Three jurisdictions in Michigan are currently working the Court Innovations, and company officials say their system will help over-burdened courts process more cases and collect more fines. It also sounds like a way to give motorists the illusion of fighting their tickets when it’s really part of the scheme to separate motorists from their money as efficiently as possible.
Here’s how the scheme works in Michigan and other parts of the country: Speed limits are frequently set lower than engineering requirements dictate (or in Michigan’s case, lower than permitted by law), creating speed traps. Local governments exploit the speed traps by enforcing illegal ticket quotas.
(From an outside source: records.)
About these data: all values are estimated by a machine-learned model of the named method and are neither calculated nor measured. Some random noise has been added.

The ML-estimated HSE06 prediction for the interstitial detachment energy (cost of moving the added interstitial far from the cluster, all species neutral) of an interstitial B atom attached to a vacancy with four S on neighbouring lattice sites in silicon is 1.7 eV.
The attachment energy (one extra neutral interstitial joining a neutral cluster, positive if bound) for interstitial S bound to a monovacancy with four Al substituted in its first shell in silicon, according to ML-estimated HSE06, is 6.3 eV.
Using ML-estimated HSE06, we find that the binding energy (cost of moving the two defects far apart, all species neutral) for a complex of substitutional Ga on the Ge site and Ag on the Ge sublattice at nearest-neighbour separation in germanium is 0.22 eV.
Q: What is the ML-estimated HSE06 trapping energy (energy released when the neutral cluster binds one more neutral interstitial) for the Ni interstitial bound to a single AlV defect in silicon? A: 3.1 eV.
The ML-estimated r2SCAN data give the segregation energy (negative when the best interface site is more stable than a site inside the semiconductor) for the Cu_i defect at the NbPd3/Ge(001) interface (remark: an idealized interface) as about -1.53 eV.
For a system consisting of Be on the Si sublattice at the interface between ScGe and Si(110) (remark: an idealized interface), the ML-estimated r2SCAN best-site segregation energy is -2.24 eV.
For interstitial Na next to a single Br atom replacing O in anatase TiO2, we find the ML-estimated HSE06 pair binding energy (neutral charge states, negative if unbound) to be -0.1 eV.
Property: binding energy (cost of moving the two defects far apart, all species neutral); system: Cu2O (Pn-3m) with a vacancy left by a missing Cu atom sitting right next to interstitial B; ML-estimated HSE06 value: 2.58 eV.
For RuAl(110) in contact with Mg-ended KMgF3(001) (cubic perovskite structure) across an interface containing S at an areal density of 7.4 nm^-2 (remark: not checked against measurements), the ML-estimated r2SCAN interfacial work of separation (both surfaces relaxed, impurity retained by the one that binds it more strongly) is 0.0 J/m2.

These calculated values have been blurred a little, so none is exact

We ran approximate HSE06 on Hf on Si's site next to a vacancy of Si in β-Si3N4 (P63/m) (remark: Hf_Si–v_Si(-4) may not be converged; Hf_Si–v_Si can rearrange into a lower defect; v_Si can rearrange into a lower defect) and found that its pair binding energy for E_F = E_v + E_g/2 (positive = bound) is 1.6 eV.

We ran approximate HSE06 on the Ta-vacancy pair (Ta_Hf–v_Hf) in ordered Hf0.5Zr0.5O2 (Pc) (ordered alloy) (remark: v_Hf can rearrange into a lower defect) and found that its pair binding energy for Ta_Hf^{+1} + v_Hf^{-2} -> (Ta_Hf-v_Hf)^{-1} (positive = bound) is 0.95 eV.

We ran approximate HSE06 on F on O's site next to P on Si's site in ZrSiO4 (I41/amd) and found that its pair binding energy for p-type limit, E_F = E_v (positive = bound) is -1.4 eV.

Officers then write tickets for a lower speed than what was measured to induce guilty pleas and prompt payments. Drivers who dare to request hearings are often penalized when their tickets are amended back to the higher recorded speed levels.
A variation on the scheme involves changing moving violations to non-moving violations to discourage drivers from challenging a dubious charge in court. The city gets an equal or greater fine (and does not have to share revenue with the state), and the driver’s record remains clean. The Court Innovations approach will only increase these money-making plea deals and allow cities to further leverage their revenue-generating speed traps. (Did we mention the company’s business model relies on getting a cut of the fines collected?)
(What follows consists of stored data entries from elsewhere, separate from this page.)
Estimated by a model fitted to DFT

{"compound": "diamond-cubic C", "system": "C-vacancy-assisted migration of C-site S, singly positive", "method": "ML-estimated r2SCAN", "migration barrier [eV]": 7.56}
{"compound": "bixbyite Sc2O3", "system": "O-vacancy-assisted migration of O-site S, doubly positive", "method": "surrogate r2SCAN", "migration barrier [eV]": 1.9}
{"compound": "orthorhombic Si2N2O", "system": "migration of the W interstitial, singly positive", "method": "ML-r2SCAN", "migration barrier [eV]": 0.92}
{"compound": "cuprite Cu2O", "system": "migration of the Ti interstitial, triply positive", "method": "surrogate r2SCAN", "migration barrier [eV]": 0.65}
{"compound": "garnet Al5Y3O12", "system": "migration of the Ru interstitial, singly positive", "method": "ML-estimated r2SCAN", "migration barrier [eV]": 0.97}
{"compound": "zinc-blende InP", "system": "migration of the Y interstitial, triply positive", "method": "surrogate r2SCAN", "migration barrier [eV]": 1.65}
{"compound": "fcc Al", "system": "migration of the O interstitial", "method": "ML-estimated r2SCAN", "migration barrier [eV]": 1.05}
{"compound": "4H-SiC", "system": "C-vacancy-assisted migration of C-site Sn, singly negative", "method": "surrogate r2SCAN", "migration barrier [eV]": 4.98}
{"compound": "fluorite-type CaF2", "system": "migration of the vanadium interstitial, singly positive", "method": "ML-r2SCAN", "migration barrier [eV]": 1.57}
{"compound": "θ-Al2O3", "system": "migration of the F interstitial, singly positive", "method": "ML-predicted r2SCAN", "migration barrier [eV]": 1.36}
{"compound": "wurtzite ZnO", "system": "migration of the In interstitial, triply positive", "method": "ML-estimated r2SCAN", "migration barrier [eV]": 1.13}
{"compound": "rock-salt MgO", "system": "Mg-vacancy-assisted migration of Mg-site Ni, net charge 0", "method": "ML-estimated r2SCAN", "migration barrier [eV]": 2.53}
{"compound": "tetragonal SnO", "system": "migration of the vanadium interstitial, net charge +5", "method": "ML-predicted r2SCAN", "migration barrier [eV]": 1.21}
{"compound": "zinc-blende BAs", "system": "migration of the Ge interstitial, doubly positive", "method": "ML-HSE06", "migration barrier [eV]": 1.86}
{"compound": "diamond-cubic Ge", "system": "Ge-vacancy-assisted migration of Ge-site Sr, net charge -4", "method": "estimated r2SCAN", "migration barrier [eV]": 2.25}
{"compound": "tetragonal ZrO2", "system": "migration of the Ru interstitial, net charge 0", "method": "surrogate r2SCAN", "migration barrier [eV]": 2.01}
{"compound": "rhombohedral YOF", "system": "migration of the Si interstitial, net charge 0", "method": "ML-r2SCAN", "migration barrier [eV]": 1.35}
{"compound": "zinc-blende GaSb", "system": "Ga-vacancy-assisted migration of Ga-site Ca, net charge -4", "method": "ML-predicted HSE06", "migration barrier [eV]": 2.19}
{"compound": "SiGe", "space_group": "F-43m", "system": "La migration by the interstitial mechanism, ordered zinc-blende, charge +3", "method": "surrogate r2SCAN", "migration barrier [eV]": 1.75}
{"compound": "polar orthorhombic HfO2", "system": "O-vacancy-assisted migration of O-site C, doubly positive", "method": "ML-r2SCAN", "migration barrier [eV]": 1.38}
{"compound": "bixbyite Y2O3", "system": "migration of the Hf interstitial, doubly positive", "method": "ML-estimated r2SCAN", "migration barrier [eV]": 2.15}
{"compound": "InGaAs2", "space_group": "P-4m2", "system": "F migration by the vacancy mechanism, ordered zinc-blende, on As's site, paired with a vacancy of As, charge +1", "method": "estimated r2SCAN", "migration barrier [eV]": 2.35}
{"compound": "bulk 2H-WSe2", "system": "migration of the H interstitial, singly negative", "method": "ML-predicted r2SCAN", "migration barrier [eV]": 0.97}
{"compound": "bulk 2H-WS2", "system": "migration of the F interstitial, singly positive", "method": "ML-estimated r2SCAN", "migration barrier [eV]": 1.35}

Estimates for ideal, clean interfaces

Compound	Functional	Remark	Result
D88 Ti5Si3(0001)/monoclinic SrSiO3(10-1)	ML-r2SCAN+rVV10	this method failed a lab check: work of separation	interface separation energy 1.23 J m-2
La(001) on top of MgWO4(010)	ML-r2SCAN+rVV10	this method failed a lab check: a work of adhesion's change between two substrates	work of interfacial separation per unit area 1.39 J m-2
Surrogate-model predictions

| Formula | Method | Remark | Work of separation [J/m^2] |
|---|---|---|---|
| Cu2O(110)/PbClF(001) stack | surrogate r²SCAN+rVV10 | - | 0.65 |
| CuPd(110) on MoSi-ended Mo3Si(001) (A15 structure) | surrogate r²SCAN+rVV10 | this method has passed no lab check, and failed one on pairs that react | 3.92 |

README: all listed values are machine-learned estimates of what the stated method would give and should not be cited as calculations or measurements. Some random noise has been added.

If you need the binding energy for AlAs with an extra B atom between lattice sites sitting right next to a single Pd interstitial (remark: all defects neutral), ML-predicted HSE06 gives 1.6 eV.
Using ML-predicted HSE06, we find that the association energy (energy released on pairing, with all species neutral) for the 1NN complex of substitutional vanadium on the Ga site with Cd at a site normally held by Ga in GaN is about 3.39 eV.
Question: For the Co_i defect next to Hf on the Al sublattice in Al2O3 (C2/m), what is the binding energy (drop in energy from two distant neutral defects to one neutral pair) in ML-predicted HSE06? Answer: about 1.0 eV.
ML-predicted HSE06 puts the pair binding energy for ZrSiO4 (I41/amd) with H occupying one O site sitting right next to an extra W atom between lattice sites (remark: all defects neutral) at 3.1 eV.
For reference, the ML-predicted HSE06 binding energy (energy released when two neutral defects form a neutral pair) for a defect pair in α-Al2O3 with one Au atom in place of a host Al atom next to the B interstitial is 7.55 eV.
The entry for one C atom in place of a host O atom adjacent to Sc at an interstitial site in Y2O3 records the ML-predicted HSE06 defect-pair binding energy (all species neutral, positive for attraction) as 5.8 eV.
Based on ML-predicted HSE06, the binding energy (cost of moving the two defects far apart, all species neutral) for Co at a site normally held by Mg and a vacancy on the O sublattice on neighbouring sites in MgO is estimated at 1.50 eV.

Court Innovations is a spin-off of the University of Michigan Law School and is the brain child of University of Michigan Law School Professor J.J. Prescott. We have a hard time believing that the U of M Law School doesn’t understand how the traffic justice system works, so we question why such a respected institution would aid and abed a corrupt system. In fact, Executive Director of the NMA Foundation Jim Walker, who lives in Michigan, wrote a letter to the dean of the U of M Law School asking that very question. Here’s an excerpt:
I am writing about a Detroit Free Press article which associates a computer based program marketed by “Court Innovations” with the U of M Law School. I believe this association brings disrepute to one of America’s finest law schools, and should be condemned by it. I think the law school needs to immediately disassociate itself from this program and the for-profit company running it.
The original idea to reduce court workloads and reduce their costs is admirable.
The ways and purposes for which this system will usually be used will not be in the cause of justice or the fair application of the law to citizens. Most if not all of its users will have the goal and result of facilitating and streamlining the collection of revenue with predatory traffic laws and enforcement regimens aimed not at traffic safety but at revenue collection. Traffic laws and enforcement procedures such as speed traps that are aimed primarily at revenue instead of safety are wrong one hundred percent of the time. I believe it is improper for the Law School to be associated in any way.
The true goal for the users of the “Court Innovations” program will be to further erode our cherished legal principle of the citizen facing their accuser in open court. The true purpose will be to facilitate quick payment of fines and costs, by giving the citizens small breaks to discourage them from mounting challenges to predatory laws and enforcement procedures where they might win. And to prevent the courts from hearing serious challenges to the very validity of those laws and systems.
As another Michigan member points out, if the courts are overworked, it’s because local governments are issuing too many citations in a rush to take money from responsible motorists. He summed up the issue this way:
The first job of the court is justice, not efficiency. “Court efficiency” is another phrase for “losing our rights.” If this software gets into wide use, it will let Michigan cities (and others) take money from citizens with the same greed as in Ferguson, Missouri, but without the inefficient, in-person, court system that led to rioting and shootings. Do we want our courts to be that efficient at denying our rights?